Page excerpt:
--- START ---
As the upper quartile is the center
of the top half of data values, we could once again have found this by finding the
middle of the seven values above the median. The median number of Bonus Bugs is
22, the lower quartile is 17, and the upper quartile is 29.
We will now clear some space to
work out the second part of the question.
The second part of the question was
interested in the top 25 percent of students. We recall that one of the reasons
for calculating the quartiles is to split our data into quarters. One-quarter is the same as 25
percent. This means that the top 25 percent
of students will lie between Q three and the maximum inclusive. As Q three or the upper quartile
was equal to 29, any student will be in the top 25 percent if they achieve 29 Bonus
Bugs or more.
Our final question builds on this
one.
In the second year of a computer
game tournament, there were 42 participants and the number of Bonus Bugs each one
won in level one was recorded. The data is shown in the graph
below where each bug represents one participant. Find the median number of Bonus
Bugs won and the lower and upper quartiles, Q one and Q three.
There is also a second part to this
question that we will look at later. We can see from the graph that
there was one student who achieved 13 Bonus Bugs. There was also one student who
achieved 15 Bonus Bugs. Two students achieved 19 Bonus
Bugs, and two students achieved 20. The maximum number of Bonus Bugs
achieved by any student was 38.
In order to calculate the median
and quartiles, we could write all of these numbers out in ascending order. 13, 15, 19, 19, 20, 20, and so
on. This would be very
time-consuming. So a quicker method is to work out
which position the median and quartiles would be in. The median position can be
calculated using the formula 𝑛 plus one divided by two. 𝑛 is the number of data values, in
this case 42. Substituting this into the formula
gives us an answer of 21.5. This means that the median position
is between the 21st and 22nd number.
By calculating the running total or
cumulative frequency, we can see that the 19th, 20th, 21st, and 22nd number are all
26. This means that the median number
of bugs is 26. We can calculate the Q one or lower
quartile position using a similar method. This time, we divide 𝑛 plus one by
four, giving us an answer of 10.75. As this is past halfway between 10
and 11, we round up to the 11th number. The 11th and 12th numbers are equal
to 23. Therefore, Q one equals 23.
--- END ---
Problem to solve:
For each statement, answer yes or no according to the excerpt on quartiles and Bonus Bugs, and quote the words that decide it.
1. In the second year of the tournament, two students achieved 19 Bonus Bugs.
2. In the second year of the tournament, the highest number of Bonus Bugs achieved by any student was 42.
3. The lower quartile position of 10.75 is rounded down to the 10th number.

Dataset content:
--- START ---
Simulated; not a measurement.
{"formula": "Zr6TiAs2", "space_group": "P-62m", "property": "plasma frequency and Fermi velocity", "method": {"name": "r²SCAN", "program": "The DFT code and BoltzTraP2 26.3.1", "known_error": "In our tests on 28 metals, its plasma frequencies missed the measured ones by 13% in the median and were mostly too high, most of all in the magnets Fe and FeSn, at 1.7 and 2.6 times the measured."}, "notes": ["BoltzTraP2 interpolated the bands from 260 irreducible k-points. The sums over the Fermi surface are at 300 K, without spin–orbit coupling. The plasma frequency is Drude's, unscreened. All electrons are taken to have one mean free path λ, which isn't calculated. Correlations that make electrons heavier are left out."], "structure": {"cell": {"a": 7.425, "c": 3.864}, "sites": [["Zr", "3f", 0.4154, 0, 0], ["Zr", "3g", 0.7477, 0, 0.5], ["Ti", "1a", 0, 0, 0], ["As", "2d", "1/3", "2/3", 0.5]], "relaxed_in": "r²SCAN", "starting_structure": "a calculated one from the Open Quantum Materials Database"}, "values": {"plasma_frequency_eV": 1.57, "rms_fermi_velocity_1e5_m_per_s": 2.04, "resistivity_times_mean_free_path_1e-16_ohm_m2": 49.9, "lowest_plasma_frequency_eV": 1.49, "highest_plasma_frequency_eV": 1.72, "resistivity_times_mean_free_path_along_best_axis_1e-16_ohm_m2": 37.8, "resistivity_times_mean_free_path_along_worst_axis_1e-16_ohm_m2": 59.5}, "ground_state": {"method": "r²SCAN", "program": "dft", "energy_above_hull_meV_per_atom": 99, "magnetic_order": "none"}, "notes_on_the_results": {"notes": ["The plasma frequency is 1.49 eV in the ab plane and 1.72 along c, with a root mean square of 1.57. On their own k-mesh, these sums have 0.46 states per eV and atom at the Fermi level.", "The resistivity times λ is 59.5 × 10⁻¹⁶ Ω m² in the ab plane and 37.8 along c, with a harmonic mean of 49.9."]}, "run_times": {"this_property": ["r²SCAN single point with band energies, 2 runs (9 atoms, 270 k-points): 23 s (bands at 56 k-points) and 46 s (bands at 108 k-points) on 4 vCPUs (Intel Xeon).", "r²SCAN single point with band energies, 3 runs (9 atoms, 270 k-points): from 16 s (bands at 320 k-points) to 29 s (bands at 260 k-points) on 16 vCPUs, summing to 64 s.", "BoltzTraP2, band interpolation and Boltzmann transport, 3 runs (9 atoms, 7 bands): from 2 s (56 irreducible k-points) to 4 s (260 irreducible k-points) on 4 vCPUs (AMD EPYC), summing to 9 s.", "Together these used 22 vCPU-minutes."]}}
--- END ---
The answer:
1. Yes: "Two students achieved 19 Bonus Bugs"
2. No: "The maximum number of Bonus Bugs achieved by any student was 38."
3. No: "we round up to the 11th number"